After the recent terrorist attack at the San Bernardino Inland Region Center, the FBI launched an investigation, only to find that the iPhone used by the suspect in the case was locked. Due to the safety mechanisms put in place by Apple, the FBI could not guess the password until they unlock the phone, with the iPhone deleting all of its data after a certain number of password retries. This led to the FBI asking Apple to create a key to disable the phone’s self-destruct function, allowing the FBI to unlock the phone. Apple refused. The FBI did eventually unlock the phone without assistance from Apple and dropped the lawsuit, but the question of whether federal agencies and law enforcement should or shouldn’t have free access to locked devices still remains. Government agencies and law enforcement should have access to locked electronic devices because they have the right to uphold the law and to properly solve crimes.

By allowing law enforcement to access devices, they can use possible evidence in the devices to help solve the cases like the San Bernardino terrorist attack. This valuable information can go a long way in convicting suspects with information such as locations of suspects at the time of the crime and communication between them. The victims of crimes should also be given justice and a just ending for their loss. In addition, without the evidence from electronic devices, the suspects may not be able to convicted, allowing them to walk free without any consequences. The FBI is not asking for the key to unlock iphones in order to do whatever they want with it. They have justified reasons to search devices. Even the U.N. has stated that undermining encryption is okay for security and safety purposes.

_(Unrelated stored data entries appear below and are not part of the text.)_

Computed values

| crystal | symmetry | system | theory | remark | result | expt. |
|---|---|---|---|---|---|---|
| WNbS2Te2 | #156 | -1% [11-20] uniaxial strain | rev-vdW-DF2 | - | volume 23 Å³ per atom | - |
| CdS | P63mc | - | PET-MAD-S 1.6 (machine-learned potential) | - | volume 25 Å³ per atom | CdS (F-43m): volume = 24.81 Å³/atom (diffraction) |
| CdAs2O6 | P-31m | +1% biaxial strain in the (0001) plane | PBEsol | without LO-TO splitting | top optical phonon 715 cm⁻¹ | - |
| MoSi2-type Hf2Cu | - | (001) plane strained biaxially by -1.6% | r²SCAN | - | strain normal to the (001) plane 1.795 % | - |
| hafnium zirconium titanium nitride (HfZr2Ti3N6) | #156 | (11-20) plane strained biaxially by +1% | LDA | - | density of states within about 0.4 eV of the Fermi level 0.389 states/eV per atom | - |
| lanthanum aluminum germanide (La3AlGe) | #221 | - | PBE | - | density of states within about 0.2 eV of the Fermi level 1.108 states/eV per atom; shear modulus (Hill average) 20.00 GPa; Young's modulus (Hill average) 51.16 GPa; elastic constant C11 96.73 GPa; elastic constant C12 9.50 GPa; elastic constant C44 11.14 GPa | - |
| wurtzite indium(III) antimonide | - | uniaxial strain ∥ [1-100]: +2.4%, transverse dimensions constant | PET-OMat-S (machine-learned potential) | - | lowest optical phonon at the zone centre (negative if imaginary) 31.14 cm⁻¹ | - |
| Ti2RuFe intermetallic | #123 | - | PBE | - | volume 14 Å³ per atom | - |
| IrS2 (iridium(IV) sulfide) | #194 | - | optB88-vdW | - | calculated band gap 0.0 eV | IrS2 (orthorhombic, Pnma): optical gap = 0.9 eV (polycrystal, p-type) |
| TiNbGe2 | Amm2 | - | PBEsol | - | density of states at the Fermi level 0.457 states/eV per atom; mean Fermi velocity 5.615 10⁵ m/s; shear modulus (Hill average) 43.82 GPa; Young's modulus (Hill average) 119.7 GPa; Poisson's ratio (Hill average) 0.366; longitudinal speed of sound in a polycrystal 5.315 km/s | - |
| In2B2N3As | Pmm2 | - | PBE | - | density 5.456 g/cm³; mean distance to the nearest neighbour 1.865 Å; lattice constant a 2.758 Å; lattice constant b 3.093 Å; lattice constant c 13.14 Å; mean distance from the In site to its first shell of neighbours 2.171 Å | - |
| Hf3ZrO8 | P1 | +1.5% shear strain between [010] and [001] | HSE06@PBE | - | calculated smallest direct gap 5.879 eV | - |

The FBI can also use the program Apple creates to solve other crimes involving Apple products. Apple products are being used more and more around the world and it is only right for criminal investigation units to be able to access those devices to solve crimes. Nowadays, communication of information happens through the use of technology and if FBI cannot use that information for their cases, they are at a severe disadvantage. The FBI can also use the program to prevent potential terrorist attacks.

Although backdoor access to devices can affect the overall security of devices, it is more important to have security over our own lives than security over our devices. By having access to devices, federal agencies a better chance to prevent terrorist attacks. Surveillance of our devices has worked in the past. During a House Intelligence Hearing in 2013, the head of the National Security Agency at the time, Keith Alexander stated that the NSA has helped prevent “potential terrorist events over 50 times since 9/11.” Would we risk the safety of our friends and family so our phones have added security?

Apple has stated that allowing the FBI the access the iPhone is a violation of our privacy. They say that compromising the security of our personal information can ultimately put our personal safety at risk. But Apple’s and private corporations’ stance is too absolute. Not giving the FBI the ability to access Apple’s devices sets a negative precedent that we can never sacrifice privacy for security. We should value public safety above all, even at the cost of a bit of privacy. Apple can protect their customers by having limitations to how the government can use the program to unlock iPhones. The FBI would not be able to access the devices unless they have it physically in custody, which is unlike the NSA spying program, where they could monitor devices even when they do not have the devices physically.

Allowing the FBI and other law enforcement agencies to have access to our devices can go a long way in protecting American citizens. With backdoor access, law enforcement can effectively prevent possible terrorist attacks and crimes. Our own safety and security as the citizens of the United States should be our priority, not the security of our devices.